#### [Instructions to follow]
In the mailing-list thread about filling a dataframe's column, what does grep return, according to the reply?

#### [Text passage]
-*-

[R] Problem with filling dataframe's column

Eric Berger er|cjberger @end|ng |rom gm@||@com
Tue Jun 13 10:05:49 CEST 2023


Hi Javed,
grep returns the positions of the matches. See an example below.

> v <- c("abc", "bcd", "def")
> v
[1] "abc" "bcd" "def"
> grep("cd",v)
[1] 2
> w <- v[-grep("cd",v)]
> w
[1] "abc" "def"
>


On Tue, Jun 13, 2023 at 8:50 AM javad bayat <j.bayat194 using gmail.com> wrote:
>
> Dear Rui;
> Hi. I used your codes, but it seems it didn't work for me.
>
> > pat <- c("_esmdes|_Des Section|0")
> > dim(data2)
>     [1]  281549      9
> > grep(pat, data2$Layer)
> > dim(data2)
>     [1]  281549      9
>
> What does grep function do? I expected the function to remove 3 rows of the
> dataframe.
> I do not know the reason.
>
>
>
>
>
>
> On Mon, Jun 12, 2023 at 5:16 PM Rui Barradas <ruipbarradas using sapo.pt> wrote:
>
> > Às 23:13 de 12/06/2023, javad bayat escreveu:
> > > Dear Rui;
> > > Many thanks for the email. I tried your codes and found that the length
> > of
> > > the "Values" and "Names" vectors must be equal, otherwise the results
> > will
> > > not be useful.

-*-

#### [Material shown]
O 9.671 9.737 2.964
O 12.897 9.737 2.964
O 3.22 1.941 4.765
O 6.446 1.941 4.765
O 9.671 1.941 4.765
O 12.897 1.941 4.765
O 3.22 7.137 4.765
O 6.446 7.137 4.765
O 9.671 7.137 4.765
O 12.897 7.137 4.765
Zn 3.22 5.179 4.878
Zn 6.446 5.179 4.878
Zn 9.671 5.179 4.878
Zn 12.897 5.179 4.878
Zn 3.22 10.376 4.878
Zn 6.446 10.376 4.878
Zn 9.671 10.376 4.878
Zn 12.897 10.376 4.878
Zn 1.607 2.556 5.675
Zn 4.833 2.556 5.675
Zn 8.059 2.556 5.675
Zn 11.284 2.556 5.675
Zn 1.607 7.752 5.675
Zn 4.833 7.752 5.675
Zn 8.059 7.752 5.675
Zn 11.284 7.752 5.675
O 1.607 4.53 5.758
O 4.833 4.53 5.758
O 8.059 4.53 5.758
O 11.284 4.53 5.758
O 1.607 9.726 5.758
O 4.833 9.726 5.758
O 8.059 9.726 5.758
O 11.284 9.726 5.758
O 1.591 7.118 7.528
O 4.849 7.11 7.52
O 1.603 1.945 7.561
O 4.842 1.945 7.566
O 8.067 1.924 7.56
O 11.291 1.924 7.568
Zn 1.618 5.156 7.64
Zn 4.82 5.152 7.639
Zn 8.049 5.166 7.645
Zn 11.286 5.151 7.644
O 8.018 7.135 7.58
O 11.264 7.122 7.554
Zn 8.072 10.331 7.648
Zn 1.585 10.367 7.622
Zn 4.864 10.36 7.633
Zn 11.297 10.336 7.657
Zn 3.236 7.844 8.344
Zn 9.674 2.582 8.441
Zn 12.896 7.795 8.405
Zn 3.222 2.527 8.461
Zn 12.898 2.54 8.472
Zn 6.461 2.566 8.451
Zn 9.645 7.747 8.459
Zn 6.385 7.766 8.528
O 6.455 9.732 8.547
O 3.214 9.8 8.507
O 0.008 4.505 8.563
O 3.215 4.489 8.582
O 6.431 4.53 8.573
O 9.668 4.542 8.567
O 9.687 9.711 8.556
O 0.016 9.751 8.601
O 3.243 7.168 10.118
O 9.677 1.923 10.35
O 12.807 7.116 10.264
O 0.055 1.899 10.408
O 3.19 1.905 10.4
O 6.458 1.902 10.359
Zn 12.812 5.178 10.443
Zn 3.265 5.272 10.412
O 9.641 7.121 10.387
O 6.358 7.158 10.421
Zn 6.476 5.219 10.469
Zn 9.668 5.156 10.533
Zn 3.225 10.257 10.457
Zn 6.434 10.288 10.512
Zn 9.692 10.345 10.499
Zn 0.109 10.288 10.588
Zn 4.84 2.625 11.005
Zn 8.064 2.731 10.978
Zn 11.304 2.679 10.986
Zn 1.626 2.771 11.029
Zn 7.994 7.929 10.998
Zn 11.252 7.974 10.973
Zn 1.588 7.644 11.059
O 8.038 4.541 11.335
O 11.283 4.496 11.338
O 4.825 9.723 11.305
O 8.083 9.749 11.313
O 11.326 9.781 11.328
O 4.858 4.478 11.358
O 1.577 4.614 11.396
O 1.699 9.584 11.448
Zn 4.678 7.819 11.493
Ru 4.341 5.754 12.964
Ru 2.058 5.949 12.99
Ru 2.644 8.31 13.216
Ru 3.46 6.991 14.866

-*-

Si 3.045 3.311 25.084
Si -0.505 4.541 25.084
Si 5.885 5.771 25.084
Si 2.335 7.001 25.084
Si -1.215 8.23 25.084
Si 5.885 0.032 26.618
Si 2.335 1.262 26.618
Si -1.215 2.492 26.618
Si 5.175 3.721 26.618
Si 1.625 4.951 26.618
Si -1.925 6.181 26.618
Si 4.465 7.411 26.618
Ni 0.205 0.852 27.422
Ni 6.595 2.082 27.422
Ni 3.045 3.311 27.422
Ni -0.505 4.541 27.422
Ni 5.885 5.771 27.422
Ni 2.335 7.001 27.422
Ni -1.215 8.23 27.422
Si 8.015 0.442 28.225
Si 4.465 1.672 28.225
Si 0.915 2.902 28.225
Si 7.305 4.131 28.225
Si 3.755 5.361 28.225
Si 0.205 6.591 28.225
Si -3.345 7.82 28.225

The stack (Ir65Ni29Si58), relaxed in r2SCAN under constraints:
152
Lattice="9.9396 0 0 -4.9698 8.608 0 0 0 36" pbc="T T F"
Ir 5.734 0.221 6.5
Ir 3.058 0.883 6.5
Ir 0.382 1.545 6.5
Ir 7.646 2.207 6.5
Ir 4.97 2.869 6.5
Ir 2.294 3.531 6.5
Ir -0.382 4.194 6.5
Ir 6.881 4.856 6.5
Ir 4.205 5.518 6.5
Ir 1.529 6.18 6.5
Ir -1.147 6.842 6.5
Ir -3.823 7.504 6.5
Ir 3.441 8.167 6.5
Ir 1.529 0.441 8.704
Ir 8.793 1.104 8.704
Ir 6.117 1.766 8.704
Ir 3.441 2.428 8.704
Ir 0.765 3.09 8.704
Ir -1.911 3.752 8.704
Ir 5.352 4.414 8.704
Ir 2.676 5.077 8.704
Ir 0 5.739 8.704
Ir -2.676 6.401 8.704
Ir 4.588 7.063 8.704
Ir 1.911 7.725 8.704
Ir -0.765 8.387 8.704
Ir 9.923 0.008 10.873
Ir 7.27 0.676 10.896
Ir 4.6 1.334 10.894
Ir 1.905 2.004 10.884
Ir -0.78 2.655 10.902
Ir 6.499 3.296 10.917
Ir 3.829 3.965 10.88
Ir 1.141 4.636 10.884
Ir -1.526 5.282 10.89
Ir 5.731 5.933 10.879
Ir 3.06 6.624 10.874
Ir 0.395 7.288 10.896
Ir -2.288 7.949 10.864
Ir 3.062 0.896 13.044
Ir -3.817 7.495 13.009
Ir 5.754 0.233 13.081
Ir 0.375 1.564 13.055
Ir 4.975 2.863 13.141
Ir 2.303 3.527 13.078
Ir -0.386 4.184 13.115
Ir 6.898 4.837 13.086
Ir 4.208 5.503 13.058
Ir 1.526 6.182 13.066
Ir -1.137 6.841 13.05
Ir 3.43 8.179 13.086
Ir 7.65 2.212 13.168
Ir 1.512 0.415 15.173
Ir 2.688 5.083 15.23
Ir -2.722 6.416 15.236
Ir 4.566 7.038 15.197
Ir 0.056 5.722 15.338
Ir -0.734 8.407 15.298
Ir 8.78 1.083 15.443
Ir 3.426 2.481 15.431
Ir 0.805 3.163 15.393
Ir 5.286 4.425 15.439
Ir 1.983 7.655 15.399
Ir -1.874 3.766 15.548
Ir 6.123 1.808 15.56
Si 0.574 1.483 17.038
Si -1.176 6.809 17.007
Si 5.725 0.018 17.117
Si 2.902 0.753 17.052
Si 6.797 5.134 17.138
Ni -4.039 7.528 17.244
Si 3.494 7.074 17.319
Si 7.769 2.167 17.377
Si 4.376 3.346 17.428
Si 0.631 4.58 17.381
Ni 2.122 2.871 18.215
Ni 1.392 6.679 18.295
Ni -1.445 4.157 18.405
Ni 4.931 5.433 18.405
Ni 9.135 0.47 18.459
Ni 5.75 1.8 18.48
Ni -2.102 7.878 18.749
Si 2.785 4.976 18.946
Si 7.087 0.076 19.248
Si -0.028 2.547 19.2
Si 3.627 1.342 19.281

-*-

#### [Exercise solution]
The positions of the matches.